Traditional red envelopes and crypto gift cards are missing such a unique “split and spread” phone-to-phone mechanism. Combined with tethering capabilities to intended purpose, digital yuan will offer maximum flexibility to fashion rewards as well as inducements to customers and prospects, with top security, transferability, online and off-line, and will spur much greater interest by consumers and merchants.
Tethered money, which is elaborated in a book by this title and written by my BitMint co-founder Gideon Samid, can be used for phone-pushed subsistence payments directly to the banked and unbanked for boosting local and national economies and providing an economic safety net for every citizen. It also meets the challenges of social distancing, prevents hoarding, eliminates shortages of necessities and alleviates liquidity crunches during lockdowns.

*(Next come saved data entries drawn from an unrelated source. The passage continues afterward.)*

compound & space group & case & experiment & functional & result \\
\hline
Ti$_{2}$PtNi$_{2}$ & P4/mbm, no. 127 & (100) slab, film thickness 6.7 Å & - & HISS & theoretical band gap 0.00 eV \\
PbHfO$_{3}$ & P2$_{1}$/m, no. 11 & - & PbHfO3 (Pbam): volume = 14.12 Å³/atom (diffraction) & DFT (r2SCAN) & volume 15.0 Å³/atom \\
Mg$_{3}$BN$_{3}$ & P6$_{3}$/m, no. 176 & - & - & mBJ & theoretical widest gap near the Fermi level 3.383 eV; theoretical gap between filled and empty levels 3.383 eV \\
MnCoPtGa & F$\bar{4}$3m, no. 216 & - & - & DFT (PBEsol) & elastic constant C12 182.2 GPa; elastic constant C44 113.5 GPa; largest spin moment on one atom 3.392 μB; Poisson's ratio (Hill average) 0.345; longitudinal speed of sound in a polycrystal 4.981 km/s; transverse speed of sound in a polycrystal 2.422 km/s \\
PtTeCl$_{2}$ & - & sheet & - & HISS & electron affinity 5.28 eV \\
NaMgIrH$_{6}$ & F$\bar{4}$3m, no. 216 & neutral missing H atom, cell size N$_{atoms}$ = 36 & - & DFT (PBEsol) & theoretical widest gap near the Fermi level 1.120 eV; theoretical gap between filled and empty levels 0.000 eV \\
CaRu$_{2}$BSnSi & P4mm, no. 99 & - & - & BEEF-vdW & density of states within about 0.4 eV of the Fermi level 0.319 states/eV per atom \\
W$_{3}$Cr & Fm$\bar{3}$m, no. 225 & Ni incorporated on the Cr sublattice, substituted fraction x = 1/8 & - & SevenNet-l3i5 (machine-learned potential) & substitution energy 0.20 eV \\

Creating novel payment options requires serving the micro service economy. The e-CNY as well as any CBDC infrastructure should provide: real-time payments with or without internet, for large and small transactions. And pay-as-you-go that replaces the unfair subscription regimen currently where light users overpay and heavy users underpay.
What does the future look like?
Crypto 1.0-based currencies and assets might be obsolete sooner than later, unless they put citizens in charge of their privacy, and are resilient by design against smarter bad actors and quantum computing attacks. Crypto 2.0 will restore the bilateral payment experience. It has the same shape as a cash payment: strictly bilateral. Privacy will reign, benefitting the law-abiding citizens. The high-tech sophistication in this cyber cash will deny criminals from abusing this precious privacy. The first crypto 2.0 protocol, BitMint’s LeVeL, is adequate to Web3, among other proposals, and prepares today for the looming battle royale between quantum and crypto. This is the battle to preserve the achievement of digital currency: frictionless transactions, ease of storage, and the tethering of money to its intended purpose all while safeguarding privacy and re-establishing the social bond between two strangers participating in a monetary exchange.
Eventually, the major economies will not dare take the risks involved in adopting crypto technology to produce state digital currencies, but will build robust, flexible, sustainable quantum randomness-based digital currencies.
Both central banks and private or public trusted issuers of digital tokens will deploy crypto 2.0 platforms to issue centralized-minted, decentralized-distributed, stable, unbreachable anonymity coins, designed to discriminate between ordinary law-abiding monetary privacy and criminal and abusive exploitation thereto. Does that sound utopian? Well, the technologies to enable this exist. Central banks must make courageous, responsible decisions to bring this idea to life. Let’s make conscious choices and use digital money for social justice and equitable global prosperity.